Written by Annie Diamond

Amazon continues to be the worst with their policies surrounding third-party sellers and “buy” buttons. Amazon, which started out as a bookseller, has continued its practice of allowing third-party sellers to take equal prominence with first-party sellers under Amazon’s “buy book” option.

Here’s how it basically works:

  1. An author writes a book, let’s take completely a hypothetical book like Chuck Tingle’s Buttception: A Butt Within A Butt Within A Butt;
  2. Generally, the author sells the rights to the book to a publisher (the first party);
  3. The publisher sells the book to different retailers and the author gets a cut of books sold (the second party);
  4. The publisher generally puts some of these copies on Amazon—usually for, like, ten dollars;
  5. Some jerkish third party also sells a copy of Buttception: A Butt Within A Butt Within A Butt, but for four dollars. This copy of the book is listed as “new.” These books are generally not new copies—they’re typically hurt, remainder, or comp copies;
  6. The average buyer sees that new book they’ve been wanting to read (Buttception: A Butt Within A Butt Within A Butt). They compare the prices: actual bookseller price of ten dollars, or Amazon’s shipping copy (except listed as “new”) price of four dollars?;
  7. They press the “buy” button. Because it is cheaper, they buy the copy from the third-party sellers instead of the bookseller or a copy from the actual publisher;
  8. The business is hurt, the publisher gets no money, having already written off the hurt/remainder/comp copies as a loss, and none of this goes on the authors royalty report.

Amazon enables these third-party retailers by allowing them to sell under the primary-purchase button. It used to be that only Amazon, which had copies from the official publishers, could sell under this category. Now third parties can also sell, so long as they’re selling new books. Even though there’s no way the publisher would let them have heavily discounted versions, Amazon allows non-official retailers and companies to sell these hurt/remainder/comp copies, which are considered new, at a much cheaper price.
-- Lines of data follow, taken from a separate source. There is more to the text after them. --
{"formula": "tetragonal Mn2YbSi2", "sg": "I4/mmm, #139", "case": "neutral manganese vacancy (V_Mn), in the manganese-rich limit", "xc": "r2SCAN meta-GGA", "ΔE_f [eV]": 1.82}
{"formula": "tetragonal Ga3Ca5", "sg": "I4/mcm, #140", "case": "(110) face, terminated by 2 Ca, with Ca2Ga2 beneath and, on the other side, Ga-terminated, with Ca4Ga2 beneath", "xc": "r2SCAN meta-GGA", "surface energy γ̄ (mean of top and bottom surfaces) [J m-2]": 0.80, "mean direction-averaged surface stress (tensile positive) [N/m]": 0.0}
{"formula": "orthorhombic ordered Mg0.25Cd0.75O", "sg": "Pmmm, #47", "case": "oxygen vacancy (V_O), 1e site at (0, 0.5, 0), most favorable growth conditions for the defect", "xc": "r2SCAN with HSE06 band edges", "remark": "further charges may be stable", "defect formation energy at the valence band maximum (q = +2) [eV]": -2.34, "defect formation energy at the valence band maximum (q = +1) [eV]": -1.06, "defect formation energy at the valence band maximum (q = 0) [eV]": 0.22}
{"formula": "triclinic ordered GeSe0.875S0.125", "sg": "P-1, #2", "case": "(001) face, terminated by 4 Ge, with Se3S beneath, from the bulk band edges", "xc": "HSE06 hybrid DFT", "ionization potential [eV]": 4.99}
{"formula": "monoclinic ZnH2Se2O8", "sg": "P2_1/c, #14", "case": "(011) face, terminated by O (out of H2O), with O, Se, 2 H (out of H2O) and 2 O beneath", "xc": "r2SCAN meta-GGA", "occupied surface-state energy referenced to the valence band top [eV]": 0.39, "isotropic part of the surface stress tensor (positive for tension) [N/m]": 0.4}
{"formula": "MgZnO2", "sg": "I-42d", "case": "(102) surface, ending in MgZnO2 over MgZnO2, from the bulk band edges", "xc": "HSE06 hybrid DFT", "conduction band minimum below the vacuum level [eV]": 3.11}
{"formula": "alpha-potassium acid fluoride", "sg": "I4/mcm, #140", "case": "lithium in an interstitial position (Li_i)", "xc": "r2SCAN with HSE06 band edges", "donor level (+/0) above E_v [eV]": 9.18, "donor level (+/0) below E_c [eV]": 0.22}
{"formula": "monoclinic Ca3Si8P14", "sg": "P2_1/c, #14", "case": "substitutional carbon impurity at the phosphorus site (C_P), on the 4e position, fractional coordinates 0.42, 0.68, 0.72", "xc": "r2SCAN with HSE06 band edges", "acceptor level (0/−) above E_v [eV]": 0.04, "acceptor level (0/−) below E_c [eV]": 1.49}
{"formula": "InGaZnO4", "sg": "P2/m", "case": "Mg on Zn's site next to a vacancy of Zn, an ordered alloy", "xc": "HSE06 hybrid DFT", "association energy (E_F = E_v + E_g/2, > 0 is attractive) [eV]": 0.05, "association energy (n-type limit, E_F = E_c, > 0 is attractive) [eV]": 0.05}
{"formula": "pyrochlore-type scandium pyrosilicate", "case": "substitutional fluorine impurity at the oxygen site (F_O), 48f position, fractional coordinates 0.43, 0.12, 0.12, synthesis conditions most favouring the defect", "xc": "r2SCAN with HSE06 band edges", "remark": "further charges may be stable", "defect formation energy E^f for a mid-gap Fermi level [eV]": -0.25}
{"formula": "tetragonal Co4Mn3Si", "sg": "I4/mmm, #139", "case": "(101) face, terminated by half a plane of Co, with Mn, Co, Mn, Co and Mn beneath", "xc": "r2SCAN meta-GGA", "work function φ [eV]": 4.05}
{"formula": "trigonal Sm2O2Se", "sg": "P-3m1, #164", "case": "(01-11) face, O-terminated, with Sm beneath", "xc": "r2SCAN meta-GGA", "O surface-atom displacement along the outward normal, referenced to the slab center [Å]": -0.21}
First-principles data

When BaMg₂PtSi (No. 107) is calculated with HSE06 hybrid DFT, the calculated band gap is 0.00 eV.
When Nb₄W (No. 87) (+0.75% (001) biaxial strain) is calculated with r2SCAN meta-GGA, the volume is 17.6 Å³/atom.
We ran PET-OMat-S (machine-learned potential) on AgCuHgPbTe₄ (No. 82) (remark: without LO-TO splitting) and found that its top optical phonon is 161 cm-1.
When CsRbThPbS₄ (No. 10) is calculated with DFT (PBEsol), the longitudinal speed of sound in a polycrystal is 3.577 km/s, the transverse speed of sound in a polycrystal is 2.001 km/s and the elastic Debye temperature is 213.1 K.
When Cu₂Ga₂SeSTe₂ (No. 5) is calculated with HISS, the volume is 23.6 Å³/atom.
When Ca3LaFe4C4 (I4mm) is calculated with optB86b-vdW+U, the density of states within about 0.4 eV of the Fermi level is 0.778 states/eV per atom.
As measured, Ta2Se (P4/nmm) has a = 3.375, c = 9.832 Å. We ran r2SCAN+D3(BJ) on Ta2Se (P4/nmm) and found that its lattice constant a is 3.364 Å, its lattice constant c is 9.903 Å, its density is 13.06 g/cm³ and its mean distance to the nearest neighbour is 2.717 Å.
When ScAlTa₂O₈ (No. 44) is calculated with DFT (PBEsol), the lowest optical phonon at the zone centre (negative if imaginary) is 80.79 cm⁻¹, the mean electronic relative permittivity is 5.019, the mean lattice thermal conductivity at 300 K is 8.051 W/(m K), the mean lattice thermal conductivity at 300 K with a single isotope of each element is 8.053 W/(m K) and the long-wavelength refractive index (mean over directions) is 2.240.
We ran HSE06 hybrid DFT on LiRh₂Ge (No. 71) and found that its calculated band gap is 0.00 eV.
We ran rev-vdW-DF2 on InAl4As2Sb3 (Cm) (-2% uniaxial strain along [010]) and found that its calculated smallest direct gap is 0.702 eV.
When Hg₃Zn₂Te₅ (No. 119) (+1.2% axial strain in the [001] direction) is calculated with DFT (PBEsol), the energy relative to the unstrained cell is 0.416 meV/atom and the uniaxial stress, positive in tension is 0.355 GPa.
We ran r2SCAN meta-GGA on MgCaO₂ (No. 59) and found that its volume is 11.6 Å³/atom.
We ran r2SCAN meta-GGA on Al2ScSn (P4/mmm) (on the lattice of Mg2ScSn) and found that its mean distance to the nearest neighbour is 3.080 Å and its mean distance from the Al site to its 12 nearest neighbours is 3.131 Å.
When CdCN₂ (No. 166) (+1% (0001) biaxial strain) is calculated with DFT (PBEsol), the static permittivity is 12.5.
We ran HSE06 hybrid DFT on Sr₃La₃AlGa₂Si₃ (No. 5) and found that its volume is 28.3 Å³/atom.
We ran r2SCAN meta-GGA on GaInB₃As₅ (No. 8) and found that its highest zone-centre vibration of the computed cell is 640.0 cm⁻¹ and its energy of mixing from GaB4As5 and GaIn4As5 in the Cm structure is 124.0 meV/atom.
We ran HSE06+D3(BJ) on TiSnS₃Te (No. 156) and found that its density of states within about 0.2 eV of the Fermi level is 0.377 states/eV per atom.
When Pt₂NiCuAl₂ (No. 160) (under +6.75% shear between [11̄00] and [112̄0]) is calculated with PET-OMat-S (machine-learned potential), the lowest optical phonon at the zone centre (negative if imaginary) is 55.58 cm⁻¹.
When IrRh₂Ga₃ (No. 123) is calculated with DFT (PBEsol), the density of states within about 0.2 eV of the Fermi level is 0.381 states/eV per atom, the shear modulus (Hill average) is 68.80 GPa, the Young's modulus (Hill average) is 187.1 GPa, the elastic constant C11 is 304.2 GPa, the elastic constant C12 is 181.3 GPa and the elastic constant C13 is 184.1 GPa.
When Cu₂Al (No. 225) (fixed Au₂Al cell) is calculated with MS2, the density of states within about 0.2 eV of the Fermi level is 0.446 states/eV per atom and the mean Fermi velocity is 10.14 10⁵ m/s.
When HfTi2Pt4P4 (I-42m) is calculated with DFT (PBEsol), the mean electron mass is 0.66 m_e.
When NbS₂F₂ (No. 2) is calculated with r2SCAN+D3(BJ), the energy of formation is -2.09 eV/atom.
When HfZrS₄ (No. 10) is calculated with HSE06+D3, the mean distance from Zr to its 6 nearest neighbours is 2.554 Å.
We ran HSE03 on K6Zn3O (C2/m) and found that its volume is 37.8 Å³/atom.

And third-party booksellers often win the “buy” button battle. According to Publishers Weekly, Doug Lessig of Firebrand, a company that combines publishing and technology, tracked third-party sellers on Amazon. Third-party sellers win the button on an average 5% of titles sold a day and can sometimes win up to 15% of titles sold that day. These titles sold by third-party sellers are, on average, selling the title for 33% less than the actual bookseller.

Amazon is allegedly getting to the bottom of third-party sellers who might mislead customers about what “new” actually means. But the sheer amount of third-party sellers makes that task difficult.

Now, Publishers Weekly reports that review copies from Simon & Schuster are sold with stickers that say, “Review Copy, Not for Re-sale.” When asked, a representative from the company said that they were “stickering these books in response to the proliferation of review and promotional copies being sold by third parties.”

In conclusion? Support authors and don’t buy from third parties. If you want a book for cheap, just get it from the library.